At Medium scale: 17,000–21,000 individual DB round-trips at ~17ms each.

Resolution

✅ Phase 1: Lookup + Hydrate seam (complete)

Branch: `feature/findmatchingcso-batch-prefetch`
Commit: `f10583ba`

Implemented Option A (pre-fetch dictionary) with the Lookup/Hydrate separation:

  1. Pre-fetch dictionary — Single bulk query at import start loads all CSO external ID mappings into `Dictionary<string, Guid>` (~200 bytes/entry). Stored as `_csoExternalIdLookup` field on `SyncImportTaskProcessor`.

  2. Lookup phase (`LookupCsoByExternalId`) — O(1) dictionary lookup, no DB query. Builds the same cache key format as `GetAllCsoExternalIdMappingsAsync` (`cso:{csId}:{attrId}:{lowerValue}`).

  3. Hydrate phase (`HydrateCsoAsync`) — PK-based entity load by ID via new `GetConnectedSystemObjectsByIdsAsync`, with secondary external ID fallback for PendingProvisioning CSOs. Much cheaper than the previous LOWER() string-scan attribute-value query.
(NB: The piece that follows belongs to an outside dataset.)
the sodium thorium gold selenide Na2ThAu2Se4 in C2/m was studied in DFT (PBEsol), where its lowest Γ-point phonon frequency excluding acoustic modes (imaginary reported as negative) equals 29.00 cm^-1. Within DFT (PBEsol), intermetallic V3Cu in Cmmm is found to have a cell volume per atom of 12.5 Å³ per atom. MgGeN2 in R3m was studied in mBJ, where its me* equals 0.23 m₀. PdCs2Br3Cl in Amm2 was studied in LC-ωPBE, where its calculated E_gap equals 8.29 eV. the magnesium cadmium beryllium telluride MgCd2BeTe4 in Pm was studied in r2SCAN+D4, where its me* equals 0.15 m₀. Within r2SCAN+rVV10, InGa3AsBi3 in Amm2 ((001) in-plane biaxial strain of -0.5%) is found to have a strain energy of 0.318 meV per atom and an avg. in-plane stress (+ = tension) of -0.348 GPa. Experiment gives TiO2 (I41/amd) an electronic permittivity of 6.25 (anatase, single crystal, from square of refractive index), a refractive index of 2.54 (anatase, at 550 nm, mean over crystal directions) and a size of the birefringence of 0.073 (anatase, at 589 nm, uniaxial negative). anatase (TiO2) was studied in DFT (PBEsol), where its lowest Γ-point phonon frequency excluding acoustic modes (imaginary reported as negative) equals 134.3 cm^-1, its average ε∞ equals 6.662, its zero-frequency electronic refractive index (directional average) equals 2.581 and its extraordinary minus ordinary refractive index equals -0.112. Within DFT (PBEsol), Mg2SeTe in I-42d (-1.2% biaxial strain in the (001) plane) is found to have a cell volume per atom of 29.3 Å³ per atom. ordered HgSe0.4Te0.6 in R3m was studied in LAK (remark: doubtful: it includes the strain energy of another functional's geometry), where its enthalpy of formation equals -0.01 eV per atom. intermetallic CoPt7 in I4/mmm was studied in optB86b-vdW (remark: doubtful: it includes the strain energy of another functional's geometry), where its enthalpy of formation equals -0.03 eV per atom. Experiment gives Ga2MgO4 (spinel, Fd-3m) a thermal conductivity of 16.26 W/(m K) (single crystal, 298 K). Within DFT (PBEsol), inverse spinel Ga2MgO4 in Imma is found to have a lowest Γ-point phonon frequency excluding acoustic modes (imaginary reported as negative) of 139.2 cm^-1, a direction-averaged lattice contribution to the thermal conductivity at 300 K of 26.56 W/m·K and an average lattice thermal conductivity of the isotopically pure crystal at 300 K of 26.97 W/m·K. the lanthanum titanium niobium germanide La2TiNbGe2 in P-4m2 was studied in r2SCAN+D3(BJ), where its cell volume per atom equals 23.1 Å³ per atom. Within DFT (r2SCAN), Ti4W2C5Si in P3m1 is found to have a crystallographic density Dx of 7.897 g/cm3, a mean nearest-neighbour (NN) spacing of 2.202 Å, an a-axis lattice constant of 2.975 Å, a cell length c of 17.76 Å and an average distance from the Ti site to its first coordination shell of 2.209 Å. Within hybrid DFT (HSE06), Rh4Nb4SbP3 in P-43m is found to have an electronic density of states near the Fermi level (within about 0.4 eV) of 0.675 states/eV per atom. Within DFT (PBEsol), ordered HgS0.6Te0.4 in Imm2 is found to have a GH of 14.89 GPa, a Young's modulus (Voigt–Reuss–Hill average) of 40.65 GPa, a Poisson's ratio νH in the Hill approximation of 0.365, a polycrystalline longitudinal sound velocity of 2.987 km s⁻¹, a vt (polycrystal) of 1.377 km s⁻¹ and a θD^el of 151.0 K. Within DFT (r2SCAN), Mg2Cd2SeS3 in P1 (remark: doubtful) is found to have a directional harmonic mean hole mass ⟨1/mh*⟩⁻¹ of 0.673 m₀. Within DFT (LDA), GeClBr in C2/m (remark: without LO-TO splitting) is found to have a highest-frequency Γ mode without LO–TO splitting of 237 cm^-1. Within TM, W3Si4 in I4/mmm is found to have an enthalpy of formation of -0.47 eV per atom. MgSrS2O8 in P-3m1 was studied in DFT (PBEsol), where its single-crystal elastic constant C33 equals 93.25 GPa, its single-crystal elastic constant C44 equals 38.51 GPa, its Poisson's ratio νH in the Hill approximation equals 0.278, its polycrystalline longitudinal sound velocity equals 6.180 km s⁻¹, its vt (polycrystal) equals 3.428 km s⁻¹ and its θD^el equals 482.4 K. Within DFT (PBEsol), PbB2ZrS6 in R-3 is found to have a me* of 0.40 m₀. the sodium lithium telluride NaLiTe in F-43m was studied in SevenNet-0 (machine-learned potential), where its polycrystalline longitudinal sound velocity equals 2.873 km s⁻¹, its vt (polycrystal) equals 1.296 km s⁻¹ and its θD^el equals 143.5 K. intermetallic Zr2RhHg in P4/mmm was studied in DFT (LDA) (remark: without LO-TO splitting), where its highest-frequency Γ mode without LO–TO splitting equals 195 cm^-1. When unstrained Mg2SiO4 (forsterite, Pnma) is measured, the band gap is 8.7 eV (300 K, normal-incidence specular reflectance). Mg2SiO4 in Cmc2_1 (under biaxial strain of +2.4% in the (001) plane, other dimensions fixed) was studied in DFT (PBEsol), where its calculated lowest direct band-gap energy E_dir equals 4.236 eV. ordered MgS0.5Se0.5 in P-4m2 was studied in QSGW, where its calculated lowest direct band-gap energy E_dir equals 5.144 eV. CoCuIn3 in P3m1 (+2% biaxial strain in the (11-20) plane) was studied in DFT (PBEsol), where its calculated E_gap equals 0.00 eV. the gallium aluminum nitride GaAl5N6 in P3m1 (-3% [0001] uniaxial strain, lateral dimensions fixed) was studied in TASK, where its calculated lowest direct band-gap energy E_dir equals 4.943 eV. AlGa3P2Bi2 in C2 was studied in PET-MAD-S 1.6 (machine-learned potential), where its enthalpy of formation equals -0.22 eV per atom. anti-NiAs-type NbN (+1.5% uniaxial strain parallel to [1-100]) was studied in DFT (PBEsol), where its electronic density of states near the Fermi level (within about 0.2 eV) equals 0.210 states/eV per atom, its ⟨vF⟩ equals 4.764 10⁵ m/s, its strain energy equals 3.754 meV per atom and its uniaxial stress (tension positive) equals 7.550 GPa. Al4ZnAs4S in R3m ((0001) in-plane biaxial strain of +0.8%) was studied in HISS, where its calculated lowest direct band-gap energy E_dir equals 2.671 eV. Within DFT (PBEsol), Hf2ZrTiO8 in Cmm2 is found to have a bulk modulus B0 of 223 GPa. NbSrP2O8 in C2/m was studied in WC, where its enthalpy of formation equals -2.57 eV per atom. Within SevenNet-0 (machine-learned potential), Sc3RuAl2 in P4/mmm is found to have a cell volume per atom of 18.6 Å³ per atom.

  4. Orchestrator (`TryAndFindMatchingConnectedSystemObjectAsync`) — thin method calling Lookup then Hydrate. Preserves the same external interface for the import loop.

New repository methods:

  • `ISyncRepository.GetAllCsoExternalIdMappingsAsync` (previously only on `IConnectedSystemRepository`)
  • `ISyncRepository.GetConnectedSystemObjectsByIdsAsync` — batch loads full CSO entity graphs by ID with same `.Include()` chain as existing per-object queries

Tests: 10 new tests in `ImportBatchPrefetchTests.cs` covering empty CS, re-import with existing CSOs, mixed new/existing, mid-batch creation, and repository method validation. All 2,463 existing tests pass.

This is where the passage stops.